Problem
Exactly as written, transcribe the data that follows.

Information shown
═══

"agreement": {"margin": 0.05, "all methods": {"on_each_member's_sign": {"agree": 3, "disagree": 0}, "on_each_pair's_order": {"agree": 2, "disagree": 1}}, "HISS against HSE06": {"on_each_member's_sign": {"agree": 3, "disagree": 0}, "on_each_pair's_order": {"agree": 3, "disagree": 0}, "mean_difference": -0.267, "mean_absolute_difference_as_percent_of_the_mean_size": 12.6, "mean_absolute_difference_in_changes_between_members_as_percent_of_their_mean_size": 23.9}, "r²SCAN against HSE06": {"on_each_member's_sign": {"agree": 3, "disagree": 0}, "on_each_pair's_order": {"agree": 2, "disagree": 1}, "mean_difference": 0.477, "mean_absolute_difference_as_percent_of_the_mean_size": 22.4, "mean_absolute_difference_in_changes_between_members_as_percent_of_their_mean_size": 29.3}}}, {"quantity": "the level +3/+2 with the passivant, in eV over the valence edge of the material that each member names", "methods_and_checks": [{"for": ["25%: a vacancy of O, with amorphous InGa₃Zn₂O₈", "75%: a vacancy of O, with amorphous In₃GaZn₂O₈"], "about": "Plane-wave PAW DFT, with waves that fade out about a cutoff of 510 eV and end at 561, the one k-point (¼, ¼, ¼) and 0.01 eV of Gaussian smearing. The meta-GGA r²SCAN and the screened hybrid HSE06 each relaxed all the atoms, at a fixed lattice. The learned potential PET-MAD proposed the forms. Each defect is in its lowest held charge, and a group such as OH is whole unless a note says otherwise. A layer's band edges are calculated apart, in the same functional on a k-mesh, and lined up by the potential at its inner atoms. They are the bulk material's, and lack a thin layer's confinement, though a monolayer's are those of the lone sheet. A crystal's have r²SCAN's shift from spin–orbit 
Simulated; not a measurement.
{"formula": "TiO(IO3)2", "space_group": "Cmc2_1", "property": "Bader charges", "method": {"name": "r²SCAN+rVV10, with Bader's analysis of the density", "program": "our DFT code", "known_error": "In our tests on over 100 crystals, our DFT code's and VASP's mean charges of an element differed by 0.01 e in the median, and by about 0.3 e at most, in perchlorates, where our DFT code's match a calculation with all the electrons."}, "notes": ["Sites are numbered by element in the order of the structure's list, and are given only where an element's atoms differ by 0.05 e or more.", "A Bader charge is not an oxidation state: in a salt it's usually smaller, and in an alloy it also counts how the atoms share the space.", "Our own script averages the atoms' charges, and gives any maximum of the density on a bond between two like atoms of a non-metal or metalloid to those atoms.", "The values leave out spin–orbit coupling.", "The remaining notes are on the crystal's structure and ground state.", "The gap in r²SCAN+rVV10 is typically 20 to 30% too narrow, by our tests."], "structure": {"cell": {"a": 10.173, "b": 8.062, "c": 7.186}, "sites": [["Ti", "4a", 0, 0.0054, 0], ["I", "8b", 0.2416, 0.3062, 0.2344], ["O", "4a", 0, 0.0752, 0.2328], ["O", "8b", 0.1369, 0.1678, 0.5429], ["O", "8b", 0.1378, 0.1701, 0.9266], ["O", "8b", 0.1695, 0.4918, 0.7356]], "relaxed_in": "r²SCAN+rVV10", "starting_structure": "a calculated one from the Materials Project"}, "values": {"mean_charges_e": {"Ti": 2.36, "I": 2.76, "O": -1.13}, "charges_of_unlike_sites_e": {"O1": -1.12, "O2": -1.15, "O3": -1.16, "O4": -1.07}, "mean_basin_volumes_Å3": {"Ti": 6.9, "I": 15.2, "O": 15.1}}, "ground_state": {"method": "r²SCAN+rVV10", "program": "our DFT code", "energy_above_hull_meV_per_atom": 8, "magnetic_order": "none"}, "notes_on_the_results": {"notes": ["The basins leave out 3% of the cell, where the density is under 0.001 electrons per bohr³."]}, "run_times": {"this_property": ["Our DFT code, r²SCAN+rVV10 single point with Bader charges (20 atoms, 144 k-points): 20 s on 16 vCPUs (AMD EPYC)."]}}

═══

Result of this task
"agreement": {"margin": 0.05, "all methods": {"on_each_member's_sign": {"agree": 3, "disagree": 0}, "on_each_pair's_order": {"agree": 2, "disagree": 1}}, "HISS against HSE06": {"on_each_member's_sign": {"agree": 3, "disagree": 0}, "on_each_pair's_order": {"agree": 3, "disagree": 0}, "mean_difference": -0.267, "mean_absolute_difference_as_percent_of_the_mean_size": 12.6, "mean_absolute_difference_in_changes_between_members_as_percent_of_their_mean_size": 23.9}, "r²SCAN against HSE06": {"on_each_member's_sign": {"agree": 3, "disagree": 0}, "on_each_pair's_order": {"agree": 2, "disagree": 1}, "mean_difference": 0.477, "mean_absolute_difference_as_percent_of_the_mean_size": 22.4, "mean_absolute_difference_in_changes_between_members_as_percent_of_their_mean_size": 29.3}}}, {"quantity": "the level +3/+2 with the passivant, in eV over the valence edge of the material that each member names", "methods_and_checks": [{"for": ["25%: a vacancy of O, with amorphous InGa₃Zn₂O₈", "75%: a vacancy of O, with amorphous In₃GaZn₂O₈"], "about": "Plane-wave PAW DFT, with waves that fade out about a cutoff of 510 eV and end at 561, the one k-point (¼, ¼, ¼) and 0.01 eV of Gaussian smearing. The meta-GGA r²SCAN and the screened hybrid HSE06 each relaxed all the atoms, at a fixed lattice. The learned potential PET-MAD proposed the forms. Each defect is in its lowest held charge, and a group such as OH is whole unless a note says otherwise. A layer's band edges are calculated apart, in the same functional on a k-mesh, and lined up by the potential at its inner atoms. They are the bulk material's, and lack a thin layer's confinement, though a monolayer's are those of the lone sheet. A crystal's have r²SCAN's shift from spin–orbit 
Simulated; not a measurement.
{"formula": "TiO(IO3)2", "space_group": "Cmc2_1", "property": "Bader charges", "method": {"name": "r²SCAN+rVV10, with Bader's analysis of the density", "program": "our DFT code", "known_error": "In our tests on over 100 crystals, our DFT code's and VASP's mean charges of an element differed by 0.01 e in the median, and by about 0.3 e at most, in perchlorates, where our DFT code's match a calculation with all the electrons."}, "notes": ["Sites are numbered by element in the order of the structure's list, and are given only where an element's atoms differ by 0.05 e or more.", "A Bader charge is not an oxidation state: in a salt it's usually smaller, and in an alloy it also counts how the atoms share the space.", "Our own script averages the atoms' charges, and gives any maximum of the density on a bond between two like atoms of a non-metal or metalloid to those atoms.", "The values leave out spin–orbit coupling.", "The remaining notes are on the crystal's structure and ground state.", "The gap in r²SCAN+rVV10 is typically 20 to 30% too narrow, by our tests."], "structure": {"cell": {"a": 10.173, "b": 8.062, "c": 7.186}, "sites": [["Ti", "4a", 0, 0.0054, 0], ["I", "8b", 0.2416, 0.3062, 0.2344], ["O", "4a", 0, 0.0752, 0.2328], ["O", "8b", 0.1369, 0.1678, 0.5429], ["O", "8b", 0.1378, 0.1701, 0.9266], ["O", "8b", 0.1695, 0.4918, 0.7356]], "relaxed_in": "r²SCAN+rVV10", "starting_structure": "a calculated one from the Materials Project"}, "values": {"mean_charges_e": {"Ti": 2.36, "I": 2.76, "O": -1.13}, "charges_of_unlike_sites_e": {"O1": -1.12, "O2": -1.15, "O3": -1.16, "O4": -1.07}, "mean_basin_volumes_Å3": {"Ti": 6.9, "I": 15.2, "O": 15.1}}, "ground_state": {"method": "r²SCAN+rVV10", "program": "our DFT code", "energy_above_hull_meV_per_atom": 8, "magnetic_order": "none"}, "notes_on_the_results": {"notes": ["The basins leave out 3% of the cell, where the density is under 0.001 electrons per bohr³."]}, "run_times": {"this_property": ["Our DFT code, r²SCAN+rVV10 single point with Bader charges (20 atoms, 144 k-points): 20 s on 16 vCPUs (AMD EPYC)."]}}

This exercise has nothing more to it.